— PROBLEM REQUIREMENTS —
List every dollar amount given in the text on proposed patent fees, in order of appearance.

— TEXT —
======

The law allows this "baby-steps" approach, and so far the costs to patent applicants for using this strategy have been manageable. But the PTO has recently proposed new, higher fees for patent services, which, if approved by Congress, would significantly raise the costs of patent application and maintenance. These higher fees would in effect penalize patent applicants for filing continuation or divisional applications, particularly for independent claims. The fees would increase exponentially — literally — for each independent claim.

To illustrate how substantial the costs may be under the PTO's proposed exponential fee calculation system, consider the following examples:

  1. The proposed filing fee for an application — under 50 pages — having three independent claims and 47 dependent claims would be over $15,000 (currently the fee for the same application is about $5,200), with that proposed fee rising to over $70,000 for an application under 50 pages having 20 independent claims. The cost would skyrocket to more than $58 million for an application under 50 pages having 50 independent claims.
  2. The proposed "transitional fee" for an obviousness-type double-patenting rejection (which can arise from the baby-steps approach) with regard to one other pending application or patent is $10,680. That fee would rise to $13,350 when the rejection involves two other pending applications or patents, and to $16,690 when three other pending applications or patents are rejected.

======

— EXERCISE DATA —
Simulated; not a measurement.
{"formula": "Sr2Bi2O2Se3", "space_group": "C2/m", "property": "point defect", "of": {"defect": "Se vacancy", "site": ["Se", "4i", 0.3714, 0, 0.2858]}, "method": {"name": "HSE06 supercell at one k-point, with the atoms held where r²SCAN left them after a search in PBEsol, and corrected for its size", "program": "VASP 6.6.1, with our DFT code for the band gap and the permittivities, and pydefect 0.10.1 for the correction", "known_error": "Seven anion vacancies' levels were 0.5 eV from measured ones on average."}, "notes": ["The remaining notes are on the crystal's structure and ground state.", "Without spin–orbit coupling, the gap in r²SCAN of a compound of Pb, Bi or Po can be far wider than the real one, as it is in PbTe and Bi₂Te₃.", "With spin–orbit coupling a gap in r²SCAN is usually too narrow, so it needn't be nearer the real one than the gap without."], "caution": "Some of these results are doubtful; see the notes after them.", "structure": {"cell": {"a": 13.566, "b": 4.101, "c": 9.581, "beta": 123.17}, "sites": [["Sr", "4i", 0.1069, 0, 0.3977], ["Bi", "4i", 0.3086, 0, 0.8624], ["O", "4i", 0.3126, 0, 0.6479], ["Se", "2a", 0, 0, 0], ["Se", "4i", 0.3714, 0, 0.2858]], "relaxed_in": "r²SCAN", "starting_structure": "a measured one from the Crystallography Open Database"}, "values": {"host_band_gap_eV": 1.69, "stable_charges": [2, 0], "further_charges_may_be_stable": true, "transition_levels": [{"charges": "+2/0", "above_valence_band_eV": 0.92, "below_conduction_band_eV": 0.77}]}, "ground_state": {"method": "r²SCAN", "program": "our DFT code", "energy_above_hull_meV_per_atom": 0, "magnetic_order": "none"}, "notes_on_the_results": {"notes": ["Charges from +2 to 0 were calculated, in a supercell of 54 atoms whose images lie 10.2 Å apart. There, at one mean-value k-point, away from Γ, VASP relaxed seven defect structures with PBEsol, and then, with r²SCAN, the best at each charge that the defect held. A relaxation stops, often at its first step in the second functional, once it is predicted to gain under 4 meV more in the first or 8 meV in the second, and that gain is counted. One that runs out of steps may have up to 50 meV left. The size correction (after Kumagai and Oba) uses a static permittivity of 12 to 83 by axis. Of two sites it is on the one that is lowest at a charge of +2, by 0.42 eV in PBEsol. Its other charges were started only there, and on another site its levels may differ.", "VASP then ran HSE06 on three of the defect's structures and on the perfect cell, with the atoms held. Those are the states that were stable in r²SCAN or might become so, and the hybrid hasn't tested any other charge. The valence-band top is the perfect cell's highest level, moved by r²SCAN's step from its k-point to the true top, and the gap of 1.7 eV is HSE06's by our DFT code. These values leave out spin–orbit coupling, which narrows the ground state's gap by 0.45 eV.", "As the Fermi level rises through the gap, the defect's charge seems to go from +2 to 0. (+2/0) lies 0.92 eV above the valence-band top and 0.77 eV below the conduction-band bottom. It takes more than one electron at once, but there the charge +1 lies 0.08 eV higher, so near that a negative U isn't shown. No negative state was found to be stable in the gap.", "Counting from the valence-band top, the study from r²SCAN's energies, in the same gap, has (+2/0) at 0.81 eV.", "At a charge of +2, its 2 nearest Bi (at first 2.90 Å away) move about 0.15 Å outwards, and its 2 nearest Sr (at first 3.44 Å away) move about 0.1 Å outwards. At a charge of 0, its 2 nearest Bi (at first 2.90 Å away) move about 0.2 Å inwards, and its 2 nearest Sr (at first 3.44 Å away) move about 0.05 Å outwards.", "No run was made at a negative charge, since the search stops where PBEsol shows no level of the defect's own for more electrons, so such a state isn't ruled out.", "The study in r²SCAN has these doubts, which the hybrid hasn't tested. A separate search, for the crystal's doping limits, found this defect lower, with a formation energy at the valence-band top of 2.62 eV at a charge of −1 and 3.71 eV at −2, though perhaps on another site. So a stable charge or a level may be missing or wrong here.", "The remaining notes are on the crystal's structure and ground state.", "The crystal's relaxation began in space group P2_1/c with 18 atoms in the primitive cell, and ended within 0.03 Å of the higher symmetry of space group C2/m."]}, "run_times": {"this_property": ["Our DFT code, r²SCAN single point (9 atoms, 48 k-points): 8 s on 4 vCPUs (AMD EPYC).", "Our DFT code, HSE06 single point with band energies (9 atoms, 81 k-points, bands at 5 k-points): 2.6 min on 16 vCPUs (AMD EPYC).", "Our DFT code, r²SCAN single point with band energies (9 atoms, 108 k-points, bands at 4 k-points): 24 s on 4 vCPUs (AMD EPYC).", "Our DFT code, r²SCAN DFPT Γ-point phonons, permittivity and Born charges with their ground state (9 atoms, 81 k-points, 375-point k-mesh for the density and further k-points of its own for the field's response): 1.9 min on 16 vCPUs (AMD EPYC).", "pydefect, finite-size charge corrections, 9 runs: 2 to 3 s each on 4 vCPUs (AMD EPYC), summing to 25 s.", "Its runs, timed or not, include those on the perfect crystal, and the semilocal search for the defect's structures."]}}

======

— EXERCISE OUTPUT —
$15,000
$5,200
$70,000
$58 million
$10,680
$13,350
$16,690